REMNICK: And those plans go out the window with this because you don't have a Democratic Party leadership, what are we talking about? You have a 75-year-old powerful populist leader, Bernie Sanders. You've got Elizabeth Warren who's closing in herself, what, she's 68. So their chances of going again in four years are slender.

Let's not forget Joe Biden, 74, still kicking himself for not challenging Clinton in the primaries. 

REMNICK: And I asked (Obama), so what's the bench of the Democratic Party? Well, he said, Kamala Harris -- OK. Uhm, then he said, oh and there's that, uh, guy who's a Rhodes scholar and gay mayor of, uhm, South Bend, Ind., name didn't quite come to him. (chuckles) And then that was -- you know, you could see, this is a party that has, uhm, as they say in baseball, in a reconstruction year.

What those "in baseball" are more inclined to say, as opposed to those who conjure prose for the New Yorker, is that this will be a year for rebuilding, not reconstruction. Ball teams rebuild after a bad year, a pitcher's bum shoulder undergoes reconstruction.

Did you see where Remnick was heading -- "This is a party that has ..." -- before changing direction to invoke his rarefied metaphor? Since he didn't finish the sentence as intended, we're allowed to fill in the blank. Here's what I think Remnick was about to say but held off out of deference to Dear Leader -- This is a party that has been hollowed to its core.

That this is true is beyond dispute -- the raw numbers are staggering. As National Review editor Rich Lowry described it in a New York Post column headlined "Obama's main legacy: the collapse of the Democratic Party" --

His party has been devastated beneath him. It began in 2010, when Republicans took the House by winning 63 seats, the biggest pickup since 1948, and six seats in the Senate. In 2014, Republicans gained another 13 House seats and took control of the Senate. Democrats lost more than 900 state legislative seats in this period.

This was chalked up to the midterm effect, the product of a smaller, more Republican-leaning electorate in nonpresidential years. Well, on Tuesday night, the GOP won Senate races in blue states. It minimized losses in the House. It picked up more governorships, including in Vermont, and made striking gains from Kentucky to Connecticut.

All in a presidential year. The GOP controls the presidency, the US Senate and House, and roughly two-thirds of the country's governorships and state legislatures.The Democrats are now, judging by the scorecard of major offices, the nation's minority party.

The trauma of Clinton's shocking loss to Trump is still too raw for liberals to turn their reddened eyes to the most obvious suspect, even before Hillary, for their party's decimation -- its leader. It's not just fish that rot from the head.

::::::::::

### Activity
Using the commentary on the Democratic Party after Clinton's loss to Trump, answer these short questions.
(a) What age is given for Joe Biden?
(b) According to the text, what does a pitcher's bum shoulder undergo?
(c) How many House seats did Republicans win in 2010, according to the quoted column?

### Raw data
::::::::::

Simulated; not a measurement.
{"formula": "AgNb3O8", "space_group": "Ibam", "property": "orbital make-up of the electronic states", "method": {"name": "r²SCAN, with Löwdin's projections of the states", "program": "our DFT code", "known_error": "In our tests on 61 crystals, our DFT code and VASP agreed within 0.05 eV on a centre and 1 point on a share nine times in ten, but another choice of orbitals often changes a share by 10 to 60% of itself, and typically moves a centre by 0.1 eV, or by 0.3 for an early metal's d and 0.7 for a metal's p."}, "notes": ["Our DFT code projects the states on free atoms' orbitals, made orthogonal by Löwdin's method, and our own script averages over energy, so counts and shares are approximate.", "A shell's centre is the mean energy of the middle 80% of its filled states, over all its element's atoms, and its marks are the means around their 10% and 90% points. Its count includes its share of the bonds, so a formally empty shell has one too.", "What a shell has below the lowest energy that is counted, as in the 2s bands of N, O and F, is left out, so its count can be short.", "Energies are from the valence-band top, and states are counted down to −12 eV. A shell may have gaps between its marks, so its centre is a mean and needn't be a level. Weight in a distant band can pull a mark far out, and the centre too.", "The shares of the highest filled and the lowest empty state are means over any states that are degenerate with them. Those within 0.3 eV can differ, since a flatter band nearby can outweigh that state.", "The rest of the states lies in shells that aren't named, such as most elements' outer s, or in no orbital, as between the atoms. Most metals' empty p shells aren't projected on, so their neighbours' counts and shares take in part of that weight.", "The remaining notes are on the crystal's structure and ground state.", "The measured crystal that matches it was made under high pressure, and may be only metastable at normal pressure.", "A real form can lie above another if it is made at high pressure or temperature. DFT can also misrank two forms, as r²SCAN puts rutile above anatase, and hcp Co above bcc.", "r²SCAN puts Cu's and Ag's filled d levels too high, so such a compound's gap is typically 0.8 to 1.5 eV too narrow, and can close."], "values": {"filled_shells": {"Ag 4d": {"electrons_per_atom": 9.9, "centre_eV": -1.25, "lower_mark_eV": -3.2, "upper_mark_eV": -0.3}, "Nb 4d": {"electrons_per_atom": 2.5, "centre_eV": -4.64, "lower_mark_eV": -6.4, "upper_mark_eV": -2.2}, "O 2p": {"electrons_per_atom": 4.8, "centre_eV": -3.39, "lower_mark_eV": -5.9, "upper_mark_eV": -1.3}}, "shares_within_0.3_eV_of_the_valence_band_top_percent": {"Ag 4d": 62, "O 2p": 31, "Nb 4d": 5, "the rest": 2}, "shares_within_0.3_eV_of_the_conduction_band_bottom_percent": {"Nb 4d": 87, "O 2p": 10, "the rest": 3}, "shares_of_the_highest_filled_state_percent": {"Ag 4d": 63, "O 2p": 34, "Nb 4d": 1, "the rest": 3}, "shares_of_the_lowest_empty_state_percent": {"Nb 4d": 91, "O 2p": 6, "the rest": 2}}, "structure": {"cell": {"a": 7.396, "b": 10.359, "c": 7.048}, "sites": [["Ag", "4a", 0, 0, 0.25], ["Nb", "4b", 0.5, 0, 0.25], ["Nb", "8j", 0.2453, 0.2338, 0], ["O", "8j", 0.0124, 0.1684, 0], ["O", "8j", 0.1097, 0.5744, 0], ["O", "16k", 0.1924, 0.3581, 0.1994]], "relaxed_in": "r²SCAN", "starting_structure": "a measured one from the Crystallography Open Database"}, "ground_state": {"method": "r²SCAN", "program": "our DFT code", "energy_above_hull_meV_per_atom": 9, "magnetic_order": "none"}, "notes_on_the_results": {"notes": ["The remaining notes are on the crystal's structure and ground state.", "The crystal lies 9 meV per atom above another structure of this formula, one built by analogy with a form of AgTa₃O₈, in space group P2_1/c."]}, "run_times": {"this_property": ["Our DFT code, r²SCAN single point with density of states (24 atoms, 5×5×5 k-mesh, 11×11×11 k-mesh for the density of states): 45 s on 16 vCPUs (AMD EPYC)."]}}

::::::::::

### Finished task
(a) 74
(b) Reconstruction
(c) 63